History and classification
Cantabroraphidia marcanoi is known only from one fossil, the holotype, specimen number ES-07-6, which is housed in the Museo Geominero in Madrid, Spain. The specimen is composed of an almost entirely complete adult insect of unidentified sex. Preserved in a transparent mass of amber, the specimen is fixed in association with a large amount of plant debris and one adult dipteran. Despite the amount of debris obscuring portions of the individual, enough details are present and visible to show the specimen was not from a previously described genus. The fossil was recovered from outcrops of the Las Peñosas Formation in the Cave of El Soplao near Rábago, part of the Cantabria autonomous community in Northern Spain. Cantabroraphidia was first studied by group of paleoentomologists led by Ricardo Pérez-de la Fuente of the University of Barcelona and including Enrique Peñalver, Xavier Delclòs, and André Nel. Their 2010 type description of the new genus and species was published in the French journal Annales de la Société Entomologique de France. The genus name Cantabroraphidia was coined by the researchers as a combination of the snakefly genus Raphidia and "Cantabria" which is in reference the Cantabria autonomous community where the outcrops that produced the fossil are located.

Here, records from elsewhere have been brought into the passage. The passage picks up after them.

Relaxed structures: Sb2SSeI2

The amount of Te in Sb2SSeI2 was varied, by putting it in place of one I atom (site 1 of 2) in cells of 24 and 12 atoms. In each cell the atoms and the lattice relaxed.

Te substituting for I (site 1 of 2) in Sb2SSeI2 (P21/m), 12.5% Te, spin-polarized, relaxed in PBE+D3(BJ) (VASP):
24
Lattice="0 -8.162 0 -0.1659 0 -8.5582 10.1344 -4.081 0.0197" pbc="T T T"
I 3.321 -7.12 -8.467
I 3.321 -3.083 -8.467
Sb 8.569 -11.291 -7.431
Sb 8.569 -7.073 -7.431
Se 0.359 -5.101 -7.064
Se 0.392 -1.02 -7.084
S 5.452 -7.126 -5.624
S 5.452 -3.077 -5.624
Sb 3.729 -9.182 -5.36
Sb 3.701 -5.101 -5.356
I 8.278 -5.101 -4.364
I 8.271 -9.182 -4.318
I 1.679 -7.155 -4.178
I 1.679 -3.048 -4.178
Sb 6.195 -7.132 -3.214
Sb 6.195 -3.071 -3.214
S 4.484 -9.182 -2.963
S 4.471 -5.101 -2.96
Se 9.581 -11.263 -1.392
Se 9.581 -7.102 -1.392
Sb 1.311 -5.101 -0.964
Sb 1.336 -1.02 -1.045
Te 6.92 -5.101 -0.269
I 6.778 -9.182 -0.104

Te substituting for I (site 1 of 2) in Sb2SSeI2 (P21/m), 25% Te, relaxed in PBE+D3(BJ) (VASP):
12
Lattice="0 -3.983 0 0.0868 0 8.5597 -10.2641 0 0.0779" pbc="T T T"
I -6.797 -2.987 0.247
Sb -1.548 -2.987 0.889
Se -9.788 -0.996 1.52
S -4.551 -2.987 3.015
Sb -6.289 -0.996 3.308
I -1.727 -0.996 4.117
I -8.388 -2.987 4.481
Sb -3.741 -2.987 5.424
S -5.506 -0.996 5.713
Se -0.468 -2.987 7.01
Sb -8.854 -0.996 7.592
Te -3.407 -0.996 8.509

The specific epithet marcanoi is from in honor of Francisco Javier López Marcano as recognition for his efforts to have the El Soplao ambers studied. Cantabroraphidia marcanoi is one of six described snakefly species found in the Albian deposits of Cantabria, and was the first Raphidiopteran to be described from El Soplao.
Description
The lone specimen of Cantabroraphidia marcanoi is a nearly complete adult. The hyaline forewings are partially preserved and display brown vein structuring that hosts strong setae. While partial, the forewings are complete enough to show the full length to be 5.5 millimetres (0.22 in) and a maximum of 1.8 millimetres (0.071 in) in width. The elongated pterostigma is faintly infumate,1.4 millimetres (0.055 in) long and lacks crossveins except for the basal crossvein that closes the cell. Excluding the prothorax most of the thorax and all of the abdomen were crushed prior to entombment in the liquid sap. As such very little can be determined about these areas of the insect. Overall the thorax and abdomen appear to be of similar length as the prothorax and head. One of the few identifiable characteristics on the top of the prothorax is a small line of spines along the front edge.